Orakei school reunion sparks romance
Bryan and Robynne Jackson both knew as soon as they saw each other that they were meant to be.
"When Bryan walked into the room it was like I recognised his soul. Something just clicked inside of me," Mrs Jackson says.
They met at the Orakei School 50th jubilee, a celebration neither had planned to attend.
Both had been students of the school but did not know each other at the time.
When Mr Jackson was in form two, Mrs Jackson, formerly Robynne Lord, was a new entrant.
Mrs Jackson, now 72, was in Auckland on holiday from Sydney when she heard about the jubilee. She and her mother were going for a walk and passed the school.
The reunion ball was that evening and an old school friend offered her a half-price ticket.
Neither she nor Mr Jackson was looking for a relationship.
She had been married in Australia but was separated.
Mr Jackson had recently split from his third wife and had decided he would not remarry.
Two of his old school friends bought him a ticket to the ball and convinced him to go.
He noticed Mrs Jackson as soon as he walked in the room but it took him 2 hours to pluck up the courage to ask her to dance.
He asked if he could see her the next day.
During their lunch date, Mrs Jackson recalls thinking: "I really like this chap."
He asked her how many more days she was in Auckland.
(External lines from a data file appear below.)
Computed values

According to rSCAN, GaAl$_{5}$P$_{4}$As$_{2}$ [Cm, #8] (remark: doubtful: it includes the strain energy of another functional's geometry) has an E$_{form}$ of -0.68 eV atom⁻¹.

According to vdW-DF-cx, In$_{6}$PAs$_{2}$Sb$_{3}$ [Cm, #8] has an E$_{form}$ of -0.10 eV atom⁻¹.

HSE06 predicts that the (101) face of Zn4PtHf5 (P4/mmm) (slab thickness = 9.7 Å) has a work function Φ of 4.1 eV. r2SCAN gives the (11-20) face of GaZn2Au2Sc (P-3m1) (slab thickness = 8.9 Å) a work function Φ of 4.3 eV.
fcc argon in Fm-3m was studied in r2SCAN+D4+SOC, where its calculated bandgap equals 9.5 eV. Measurements on it find a band gap of 14.19 eV (fcc).

Within PET-OMAD-S (machine-learned potential), Cd3Zn2S3Te2 in I-4m2 is found to have a formation energy of -0.5 eV/atom.

AgCuMgSiS4 in I-4 was studied in PET-OMAD-S+D3(BJ) (machine-learned potential), where its lowest zone-center optical phonon frequency (negative if imaginary) equals 63.93 cm^-1.

LuAlSi2 (lutetium aluminum silicide) in P-3m1 was studied in HISS, where its calculated bandgap equals 0.0 eV.

Sr2Rh2GeSi in P4mm (-3% biaxial strain in the (001) plane) was studied in HSE06, where its density of states within about 0.2 eV of the Fermi energy equals 0.396 states/eV per atom.

the Ca-Au-Bi compound CaAuBi in P63/mmc was studied in PET-OMAD-S (machine-learned potential), where its volume equals 26 Å³ per atom. Measurements on CaAuBi (F-43m) find a volume of 26.80 Å³/atom (diffraction).

Within BEEF-vdW, the Fe-Ni compound Fe7Ni2 in P-3m1 ((0001) in-plane biaxial strain of +1.2%) is found to have a net magnetization of 2.2 μ_B/atom.

Within PBEsol, Pd2Pt6Si (palladium platinum silicide) in Immm (-1.5% [010] uniaxial strain) is found to have a density of states within about 0.2 eV of the Fermi energy of 1.008 states/eV per atom, an elastic strain energy of 2.690 meV per atom and an applied uniaxial stress (σ > 0 for tension) of -4.155 GPa.

BAl2N2As in P3m1 was studied in vdW-DF2, where its hole eff. mass (directional harmonic avg.) equals 0.345 m₀ and its optical transition energy (median) equals 6.486 eV.

Within TASK, BaAl2Ga2O7 (barium aluminum gallium oxide) in P63/m is found to have a calculated bandgap of 6.4 eV.

Ta3NbFe4Co4Ga4 in P-43m was studied in PBEsol, where its lattice parameter a equals 5.860 Å, its crystallographic density D_x equals 11.34 g/cc, its mean NN distance equals 2.535 Å, its d_min(Ta–first shell) equals 2.536 Å and its distance from tantalum to the furthest atom in its first coordination sphere equals 2.538 Å.

Be8HfTa3 in Fmmm was studied in LAK, where its density of states within about 0.4 eV of the Fermi energy equals 0.311 states/eV per atom.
DFT results

We ran MACE-MPA-0 (machine-learned potential) on a (100)-oriented surface of monoclinic Sc5Fe in C2/m, #12 (film 15.3 angstroms in thickness) and found that its surface energy σ is 0.83 J/m^2.
We ran r2SCAN on a (010)-oriented surface of orthorhombic KTlCdSnTe4 in I222, #23 (film 4.2 angstroms in thickness) and found that its surface energy σ is 0.21 J/m^2.
We ran r2SCAN on a (110)-oriented surface of monoclinic Ti3TaNb in C2/m, #12 (film 9.6 angstroms in thickness) and found that its surface energy σ is 2.20 J/m^2.
When a (010)-oriented surface of monoclinic FrAsH in C2/m, #12 (film 8.6 angstroms in thickness) is calculated with r2SCAN+SOC (remark: doubtful: it includes the strain energy of another functional's geometry), the surface energy σ is 0.38 J/m^2.
We ran PBEsol on a (0001)-oriented surface of hexagonal Mg3La in P6_3/mmc, #194 (film 10.5 angstroms in thickness) and found that its surface energy σ is 0.80 J/m^2.
When a (110)-oriented surface of cubic IrRhAl2 in Fm-3m, #225 (film 6.3 angstroms in thickness) is calculated with r2SCAN, the surface energy σ is 2.11 J/m^2.
We ran LDA on a (001)-oriented surface of tetragonal MgS in P4_2/mnm, #136 (film 10.2 angstroms in thickness) and found that its surface energy σ is 0.82 J/m^2.
When a (001)-oriented surface of tetragonal AuInTe2 in I-42m, #121 (film 13.8 angstroms in thickness) is calculated with MACE-MPA-0+D3(BJ) (machine-learned potential), the surface energy σ is 0.26 J/m^2.
When a (101)-oriented surface of tetragonal PtAl4Ge in P4/mmm, #123 (film 13.8 angstroms in thickness) is calculated with r2SCAN, the surface energy σ is 0.96 J/m^2.
When a (100)-oriented surface of monoclinic MgPt2Si2 in C2/m, #12 (film 9.9 angstroms in thickness) is calculated with rVV10 (remark: doubtful: it includes the strain energy of another functional's geometry), the surface energy σ is 1.35 J/m^2.
We ran r2SCAN+D3(BJ)-ATM on a (001)-oriented surface of orthorhombic Ti3SiC in Pnma, #62 (film 11.8 angstroms in thickness) and found that its surface energy σ is 2.77 J/m^2.
When a (100)-oriented surface of tetragonal Mg5STe4 in I-4m2, #119 (film 6.7 angstroms in thickness) is calculated with PBEsol (remark: doubtful: the cells may differ in a second way, such as a distortion that only some of them made, so their differences needn't come from the stated change), the surface energy σ is 0.41 J/m^2.
We ran MEAM (force field) on a (110)-oriented surface of tetragonal MnCo4 in I4/m, #87 (film 7.7 angstroms in thickness) and found that its surface energy σ is 1.99 J/m^2.
We ran r2SCAN+rVV10 on the (010) surface of Pb4O2SBr2 in C2/m (4.1 Å film) and found that its surface energy σ is 0.41 J/m^2.
When a (11-20)-oriented surface of rhombohedral Ag6Cu in R-3, #148 (film 3.7 angstroms in thickness) is calculated with EAM (force field), the surface energy σ is 1.23 J/m^2.
When a (110)-oriented surface of cubic Ba2PoMnO6 in Fm-3m, #225 (film 11.6 angstroms in thickness) is calculated with r2SCAN (remark: not the ground state), the surface energy σ is 1.12 J/m^2.
We ran PBEsol on a (110)-oriented surface of tetragonal MoRhPt in I4mm, #107 (film 9.7 angstroms in thickness) and found that its surface energy σ is 2.93 J/m^2.
When a (10-10)-oriented surface of trigonal KCrS2 in P-3m1, #164 (film 6.2 angstroms in thickness) is calculated with PBEsol, the surface energy σ is 0.53 J/m^2.
When a (0001)-oriented surface of rhombohedral Sc3S2 in R-3c, #167 (film 11.7 angstroms in thickness) is calculated with LDA (remark: doubtful: it includes the strain energy of another functional's geometry), the surface energy σ is 1.38 J/m^2.
When the (110) surface of Ca4Ga2N in I41/amd (8.4 Å film) is calculated with PET-OMAD-S (machine-learned potential), the surface energy σ is 0.77 J/m^2.
We ran PET-OMat-S (machine-learned potential) on a (10-10)-oriented surface of hexagonal Ta2IrAl3 in P6_3/mmc, #194 (film 4.4 angstroms in thickness) and found that its surface energy σ is 1.82 J/m^2.
When a (11-20)-oriented surface of rhombohedral Mg2STe in R3m, #160 (film 12.8 angstroms in thickness) is calculated with HSE06, the surface energy σ is 0.31 J/m^2.
We ran PET-OMat-S (machine-learned potential) on a (110)-oriented surface of cubic Mn3Co in Fm-3m, #225 (film 6.0 angstroms in thickness) and found that its surface energy σ is 2.33 J/m^2.
When a (100)-oriented surface of tetragonal LaRuSn3 in I4mm, #107 (film 4.7 angstroms in thickness) is calculated with LDA (remark: doubtful: it includes the strain energy of another functional's geometry), the surface energy σ is 1.08 J/m^2.
We ran PBEsol on a (101)-oriented surface of tetragonal V5Cr4Ni in P4/mmm, #123 (film 5.7 angstroms in thickness) and found that its surface energy σ is 3.37 J/m^2.
We ran MS1 on a (11-20)-oriented surface of rhombohedral Mg2Zn3S3Te2 in R3m, #160 (film 4.1 angstroms in thickness) (remark: doubtful: it includes the strain energy of another functional's geometry) and found that its surface energy σ is 0.30 J/m^2.
When a (110)-oriented surface of triclinic LiCdBO3 in P-1, #2 (film 4.4 angstroms in thickness) is calculated with PBEsol, the surface energy σ is 0.78 J/m^2.
When a (11-20)-oriented surface of trigonal RuCu2Al6 in P-3m1, #164 (film 8.1 angstroms in thickness) is calculated with r2SCAN+SOC (remark: doubtful: it includes the strain energy of another functional's geometry), the surface energy σ is 1.47 J/m^2.
We ran r2SCAN+rVV10 on the (001) surface of NbNiAs in Pnma (3.6 Å film) and found that its surface energy σ is 1.98 J/m^2.
When the (010) surface of Sr2IrAuIn4 in Amm2 (9.0 Å film) is calculated with HSE06 (remark: doubtful: it includes the strain energy of another functional's geometry), the surface energy σ is 0.91 J/m^2.
We ran r2SCAN on a (110)-oriented surface of tetragonal TiRh5Ga4 in P4/mmm, #123 (film 8.3 angstroms in thickness) and found that its surface energy σ is 1.58 J/m^2.
We ran PET-MAD-S 1.6 (machine-learned potential) on a (110)-oriented surface of monoclinic ScPdIn2 in C2/m, #12 (film 9.0 angstroms in thickness) and found that its surface energy σ is 1.05 J/m^2.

She said 37. He waited 30 days before putting an engagement ring on her finger. That was on the auspicious date of August 8, 1988.
Mr Jackson says he wanted to ask her to marry him right after their lunch date.
"I used to say I was never getting remarried but when you meet the right person everything changes," Mrs Jackson says.
They had a small wedding ceremony in Hobart in 1991 with only their children from previous marriages present.
It is not the first time Mr Jackson has married a former Orakei School pupil.
He met Maureen Malcolm when they were 4 years old.
They got married at the age of 23 and were married for five years. They are still "bosom pals", he says.
Mr Jackson, 80, was a foundation pupil at the school.
He started on July 2, 1938, the day it was officially opened by the first Labour Prime Minister Michael Joseph Savage.
Mrs Jackson says she has happy memories of the school and formed some lasting friendships there.
Mr Jackson was less interested in formal education.
"School got in the way of things I wanted to do," he says.
By the age of 6 his lifelong passion for collectibles was taking form. It started with marbles. That led to stamps, postcards and cigarette cards.
In 1962 he opened the Muzeum of Automobilia, Sounds, Victorian and Collectibles on Marua Rd, Mt Wellington. The private museum contained more than 100 collectible cars and operated for many years on the site.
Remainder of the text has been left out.